**Directions for this task**
According to the article on the Pittsburgh Post-Gazette's call for state regulation of adult content, what is the title of the editorial?

**Document excerpt**
---*---
Pittsburgh's Largest Newspaper Calls for State Regulation of Adult Content

Pittsburgh's Largest Newspaper Calls for State Regulation of Adult Content

PITTSBURGH — The Pittsburgh Post-Gazette, the city’s largest newspaper, published an editorial Thursday calling for state intervention to “shield kids from online porn.”

The Pittsburgh Post-Gazette editorial board asked the Pennsylvania government to “join several other states — states with both Republican and Democratic leadership — to require internet porn companies to verify the age of those who access their content.”

The editorial also called for an eventual federal policy to target adult content, urging the U.S. to “join other nations in adopting a uniform national strategy for youth online safety.”

The editorial board’s call for government-imposed, content-based speech restrictions bears the title “State Must Shield Kids From Online Porn.”

The editorialists make the now familiar analogy that watching adult content — however it is defined — is equivalent to ingesting alcohol or inhaling tobacco smoke, a debunked argument popular with religiously-inspired “porn addiction” proponents.

In the case of those substances, the Pittsburgh Post-Gazette argues, “the state helps parents through the teaching — and punishing — force of the law by imposing minimum ages and banning certain kinds of advertising.”
---*---
**Entries supplied**

RPBE run on normal Ga-O bond near the interface of a-Al2O3 on a-InGaZnO4, 2.3 Å into the amorphous InGaZnO4 from interface 1, total charge 0, reaction: among the atoms of Ga-O + H2, a step that breaks Ga-O, In-O, In-O, In-O, Zn-O, Zn-O, Zn-O, O-Al and H-H and forms In-O, In-O, Zn-O, Zn-H, Zn-O, O-H and O-Al (remark: one path at one site in one model; may include a change elsewhere in the stack; not checked against measurements) finished: energy of the initial state relative to the neutral site alone and H2 in the gas = 0.98 eV, energy of the final state relative to the neutral site alone and H2 in the gas = 1.90 eV
r²SCAN run on O vacancy close to the o-Hf0.5Zr0.5O2(100)/a-SiO2 heterointerface, 5.0 Å into the amorphous SiO2 from interface 1, total charge 0, reaction: Si-Si + H2 → Si-H + H-Si (remark: one path at one site in one model; may include a change elsewhere in the stack; not checked against measurements) finished: energy of the initial state relative to the neutral site alone and H2 in the gas = -0.01 eV, energy of the transition state relative to the neutral site alone and H2 in the gas = 1.98 eV, energy of the final state relative to the neutral site alone and H2 in the gas = -0.86 eV
HISS run on an O vacancy near the interface of SiO2 on Si(001) (model 2), 1.4 Å into the Si from interface 1, total charge 0, reaction: Si-Si + H2 → Si-H + H-Si (remark: one path at one site in one model; may include a change elsewhere in the stack; the reactants have a lower arrangement; not checked against measurements) finished: energy of the initial state relative to the neutral site alone and H2 in the gas = 0.14 eV
RPBE run on a regular Si-Ge bond near the interface of SiO2 on Ge(001), 0.2 Å into the amorphous SiO2 from interface 2, total charge 0, reaction: Si-Ge + H2 → Si-H + H-Ge (remark: one path at one site in one model; the reactants have a lower arrangement; not checked against measurements) finished: energy of the initial state relative to the neutral site alone and H2 in the gas = 0.34 eV
r2SCAN+rVV10 run on a-HfO2/a-InGa3Zn2O8 interface with a nearby oxygen vacancy, 5.5 Å into the amorphous HfO2 from interface 2, total charge 0, reaction: the O vacancy + H2 → 2 H on its cations (remark: one path at one site in one model; the start was held apart, and is no minimum; the H2 is bound to the site; may include a change elsewhere in the stack; not checked against measurements) finished: energy of the initial state relative to the neutral site alone and H2 in the gas = 0.59 eV
r²SCAN run on an O vacancy near the interface of amorphous ZrO2 on amorphous SiO2, 1.2 Å into the amorphous ZrO2 from interface 1, total charge 0, reaction: the O vacancy + H2 → 2 H on its cations (remark: one path at one site in one model; the bonds that change differ from those named; the H2 is bound to the site; may include a change elsewhere in the stack; not checked against measurements) finished: energy of the initial state relative to the neutral site alone and H2 in the gas = 0.36 eV, energy of the transition state relative to the neutral site alone and H2 in the gas = 0.43 eV, energy of the final state relative to the neutral site alone and H2 in the gas = -1.21 eV
RPBE run on a-Al2O3/a-InGaZn4O7 interface with a nearby oxygen vacancy, 6.7 Å into the amorphous InGaZn4O7 from interface 2, total charge 0, reaction: the O vacancy + H2 → 2 H on its cations (remark: one path at one site in one model; not checked against measurements) finished: energy of the initial state relative to the neutral site alone and H2 in the gas = 1.20 eV, energy of the transition state relative to the neutral site alone and H2 in the gas = 1.95 eV
HISS run on a-HfO2/a-SiO2 interface with a nearby oxygen vacancy, 0.3 Å into the amorphous HfO2 from interface 1, total charge 0, reaction: the O vacancy + H2 → 2 H on its cations (remark: one path at one site in one model; the H2 is bound to the site; the reactants have a lower arrangement; not checked against measurements) finished: energy of the initial state relative to the neutral site alone and H2 in the gas = 0.61 eV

Pm-3m SrTiO3(100) on Pnnm RuSb2(010), fit 2
functional: r²SCAN+rVV10
work of separation per unit area: 0.433 J m⁻²
minimum interfacial distance: 2.95 angstrom
interface dipole potential: 0.152 eV

ScPtSb(110) on top of FeSe2(001)
functional: r²SCAN+rVV10
work of separation per unit area: 1.46 J m⁻²
minimum interfacial distance: 2.52 angstrom
interface dipole potential: -0.712 eV

Mo(110) on top of zinc-blende BN(110)
functional: r²SCAN+rVV10
remark: this method failed a lab check: work of separation
work of separation per unit area: 3.24 J m⁻²

CaS(100) on top of InP(100), coincidence cell 2
functional: r²SCAN+rVV10
work of separation per unit area: 0.884 J m⁻²
minimum interfacial distance: 2.92 angstrom
interface dipole potential: -1.28 eV

Fm-3m KCl(110) on R-3m KLaO2(10-14), fit 2
functional: r²SCAN+rVV10
work of separation per unit area: 0.371 J m⁻²
minimum interfacial distance: 2.77 angstrom
interface dipole potential: 0.562 eV

Li2S(110) on top of cubic GaN(110)
functional: r²SCAN+rVV10
work of separation per unit area: 0.924 J m⁻²
minimum interfacial distance: 2.02 angstrom
interface dipole potential: -0.676 eV

P42/nmc ZrO2(001) on Fm-3m TbN(100)
functional: r²SCAN+rVV10
work of separation per unit area: 1.51 J m⁻²
minimum interfacial distance: 2.24 angstrom
interface dipole potential: 1.76 eV

BaCeO3(001) on top of SiC(110) [F-43m]
functional: r²SCAN+rVV10
work of separation per unit area: 2.18 J m⁻²
minimum interfacial distance: 1.67 angstrom
interface dipole potential: -2.28 eV

SrHfO3(010) on top of AlNbO4(001)
functional: r²SCAN+rVV10
work of separation per unit area: 1.45 J m⁻²
minimum interfacial distance: 1.91 angstrom
interface dipole potential: -1.02 eV

Sn(100) bonded to BaO-terminated BaZrO3(001)
functional: r²SCAN+rVV10
remark: this method failed a lab check: a work of adhesion's change between two substrates
interface separation energy: 0.640 J m⁻²
adhesion work (no more than twice the surface energy of the metal): 0.644 J m⁻²
Young–Dupré contact angle: 85.2 degrees

Ir(110) on top of TaIr3(110), coincidence cell 2
functional: r²SCAN+rVV10
work of separation per unit area: 7.56 J m⁻²
minimum interfacial distance: 2.74 angstrom
ΔΦ (film relative to the substrate): 0.944 eV

Pm-3m LuMg(100) on Fm-3m ZrN(100)
functional: r²SCAN+rVV10
work of separation per unit area: 2.17 J m⁻²
minimum interfacial distance: 2.39 angstrom
ΔΦ (film relative to the substrate): 1.08 eV

LiCl(100) on top of Sr3BiN(110), coincidence cell 2
functional: r²SCAN+rVV10
work of separation per unit area: 0.476 J m⁻²
minimum interfacial distance: 1.95 angstrom
interface dipole potential: 0.909 eV

Au(110) on top of PbF2(111), coincidence cell 2
functional: r²SCAN+rVV10
remark: this method failed a lab check: work of separation
work of separation per unit area: 0.599 J m⁻²

CaZrO3(010) on top of GaP(110)
functional: r²SCAN+rVV10
work of separation per unit area: 1.14 J m⁻²
minimum interfacial distance: 1.98 angstrom
interface dipole potential: -1.79 eV

ScGe2(010) on top of hexagonal GaN(11-20)
functional: r²SCAN+rVV10
remark: this method failed a lab check: work of separation
work of separation per unit area: 2.90 J m⁻²

NaH(100) on top of CaO(100)
functional: r²SCAN+rVV10
work of separation per unit area: 1.04 J m⁻²
minimum interfacial distance: 2.38 angstrom
interface dipole potential: 0.251 eV

Ru(0001) on top of SrTiO3(100), coincidence cell 2
functional: r²SCAN+rVV10
remark: this method failed a lab check: work of separation
work of separation per unit area: 1.80 J m⁻²

Ca(100) on top of SrO(100)
functional: r²SCAN+rVV10
remark: this method failed a lab check: work of separation
work of separation per unit area: 0.634 J m⁻²

rock-salt NbN(100) on top of FePd(001)
functional: r²SCAN+rVV10
work of separation per unit area: 2.56 J m⁻²
minimum interfacial distance: 2.12 angstrom
ΔΦ (film relative to the substrate): -1.23 eV

BaSiN2(010) on top of La2Si2O7(011)
functional: r²SCAN+rVV10
work of separation per unit area: 1.02 J m⁻²
minimum interfacial distance: 2.65 angstrom
interface dipole potential: -0.526 eV

I4/mmm Dy2O2Te(103) on Fm-3m PbS(110)
functional: r²SCAN+rVV10
work of separation per unit area: 0.749 J m⁻²
minimum interfacial distance: 2.58 angstrom
interface dipole potential: 0.159 eV

HgF2(111) on top of MoSe2(0001)
functional: r²SCAN+rVV10
work of separation per unit area: 0.408 J m⁻²
minimum interfacial distance: 2.85 angstrom
interface dipole potential: 1.30 eV

P-3m1 TiSe2(0001) on P63mc AlN(0001)A
functional: r²SCAN+rVV10
remark: this method failed a lab check: work of separation
work of separation per unit area: 1.28 J m⁻²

PET-OMat-S+D3(BJ) (machine-learned potential) run on yttrium scandate (#194), (0001) plane strained biaxially by +3% finished: E_strain = 19.35 meV/atom, mean in-plane stress σ_∥ (positive = tensile) = 7.236 GPa
DFT (PBE) run on TaW4N5 (P-6m2) (remark: doubtful: it includes the strain energy of another functional's geometry) finished: heat of formation = -0.28 eV atom⁻¹
DFT (PBEsol) run on CsTaTe3 (P63/mmc) finished: Debye characteristic temperature from elastic data = 125.7 K
PBE+D3(BJ) run on ordered In0.25Ga0.5Al0.25Se (#156), (0001)-plane biaxial strain: +2%, cell clamped out of plane finished: calculated energy gap = 0.52 eV
DFT (PBEsol) run on Al3Nb2Ti3 (#193), (10-10) plane strained biaxially by +1.5% finished: lattice parameter c = 5.243 angstrom, theoretical density = 4.958 g/cm^3, mean NN distance = 2.651 angstrom, shortest Ti–neighbor distance in the first coordination shell = 2.649 angstrom, longest Ti–neighbour distance in the first coordination sphere = 3.376 angstrom, ε_zz (z normal to the (10-10) plane) = -1.593 %
GW (G₀W₀@PBE) run on hafnium oxide (#137), -1% axial strain in the [001] direction finished: calculated minimum direct band gap = 6.298 eV; vs experiment: unstrained HfO2 (monoclinic, P21/c): smallest direct gap 5.61 eV (powder, 300 K, diffuse reflectance)
WC run on HoB2 (P6/mmm) finished: total magnetic moment per atom = 1.27 μB/atom; vs experiment: saturation moment per atom 3.003 μB (single crystal, 2 K, SQUID magnetization at 5 T along the easy axis)
DFT (PBE) run on diamond-cubic Ge (Fd-3m) (remark: doubtful) finished: theoretical density = 5.053 g/cm^3; vs experiment: density 5.323 g/cm³ (diamond cubic, 293 K)
DFT-LDA run on NbSeTe, freestanding sheet, constrained to the MoSeTe lattice finished: electronic DOS in a window of about ±0.2 eV centered on the Fermi energy = 1.536 states/eV per atom
PET-OMat-S (machine-learned potential) run on GaIn2AsSb2 (#44), (010) plane strained biaxially by +1.2% (remark: without LO-TO splitting) finished: top zone-centre optical mode = 201 cm^-1
r2SCAN meta-GGA run on VSrAs2 (#14) finished: average distance from the As site to its 2 nearest neighbors = 2.370 angstrom
DFT (PBE) run on In3GaAlSb5 (P1), Cm order with 42% unlike pairs finished: cell length a = 4.565 angstrom, b = 7.935 angstrom, lattice parameter c = 10.24 angstrom, theoretical density = 5.149 g/cm^3, mean NN distance = 2.749 angstrom
PBE+D3 run on HgCd2S2Se (P3m1), -2.4% biaxial strain in the (0001) plane finished: calculated minimum direct band gap = 0.199 eV
DFT-LDA run on LiInO (#123) finished: minimum optical phonon frequency ω_min at the Γ point (imaginary modes negative) = 80.53 cm^-1
r2SCAN meta-GGA run on Cu2Co (#225) finished: electronic DOS in a window of about ±0.2 eV centered on the Fermi energy = 0.397 states/eV per atom, spin polarization ratio near the Fermi energy = -26.87 %, maximum local spin moment = 1.922 μ_B
DFT (PBEsol) run on SnAgLi2 (#216) finished: heat of formation = -0.40 eV atom⁻¹
DFT (PBEsol) run on ordered AlP0.5As0.5 (#115) finished: CBM effective mass = 0.29 m₀
HSE06@PBE run on ordered GeS0.5Se1.5 (#5), (100)-plane biaxial strain: +2%, cell clamped out of plane finished: calculated energy gap = 2.71 eV
PBE+D3(BJ) run on BiSbTe3 (R3m), -1.5% biaxial strain in the (0001) plane finished: cell length a = 4.265 angstrom, lattice parameter c = 30.56 angstrom, theoretical density = 7.383 g/cm^3, mean NN distance = 3.049 angstrom, shortest Bi–neighbor distance in the first coordination shell = 3.051 angstrom, longest Bi–neighbour distance in the first coordination sphere = 3.223 angstrom
rev-vdW-DF2 run on SnGe3S4 (Pm) finished: theoretical density = 4.415 g/cm^3, mean NN distance = 2.481 angstrom, cell length a = 4.307 angstrom, b = 3.767 angstrom, lattice parameter c = 10.78 angstrom, lattice angle β of the conventional cell = 90.18 °
DFT (PBEsol) run on BaSrPt2As2 (P-3m1), -1% uniaxial strain along [11-20] finished: cell volume per atom = 24.3 A^3/atom
DFT (PBE) run on CaF2 (Fm-3m), -1% uniaxial strain along [001] (remark: without LO-TO splitting) finished: top zone-centre optical mode = 317 cm^-1; vs experiment: unstrained CaF2 (fluorite, Fm-3m): highest zone-centre phonon 323 cm⁻¹ (single crystal, 300 K, Raman spectroscopy)
DFT (PBE) run on dicesium trisulfide (#36) finished: minimum optical phonon frequency ω_min at the Γ point (imaginary modes negative) = 28.26 cm^-1
DFT-LDA run on 10H-ZnS (P63mc) finished: cell volume per atom = 19.0 A^3/atom; vs experiment: volume 19.76 Å³/atom (10-layer polytype, diffraction)
DFT (PBEsol) run on Li4Nb3Ti (#229), (111)-plane biaxial strain: -3%, cell clamped out of plane finished: electronic DOS in a window of about ±0.2 eV centered on the Fermi energy = 0.507 states/eV per atom, E_strain = 18.39 meV/atom, mean in-plane stress σ_∥ (positive = tensile) = -7.034 GPa
r2SCAN meta-GGA run on NiAs-type PtSb (#194), (0001) plane strained biaxially by -1% finished: ε_zz (z normal to the (0001) plane) = 1.020 %
PBE+U run on NiSO3 (#62) finished: total magnetic moment per atom = 0.00 μB/atom
SevenNet-l3i5 (machine-learned potential) run on ScLiCl4, freestanding sheet (remark: without LO-TO splitting) finished: top zone-centre optical mode = 363 cm^-1
DFT-LDA run on Cd2AsBr (P3m1) finished: electronic DOS in a window of about ±0.4 eV centered on the Fermi energy = 0.322 states/eV per atom
DFT (PBEsol) run on IrTe2 (P-3m1) finished: cell volume per atom = 23.8 A^3/atom; vs experiment: IrTe2 (C2): volume 23.77 Å³/atom (100 K, diffraction)
DFT-LDA run on ordered YSc2.5In0.5N4 (#65), sheared by +1.5% between the [010] and [001] axes finished: E_strain = 1.202 meV/atom, shear stress component = 2.158 GPa
DFT (PBEsol) run on Al4Ni4CoMn (#99), (001) plane strained biaxially by +3% finished: total magnetic moment per atom = 0.47 μB/atom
---*---
**Response area**
"State Must Shield Kids From Online Porn"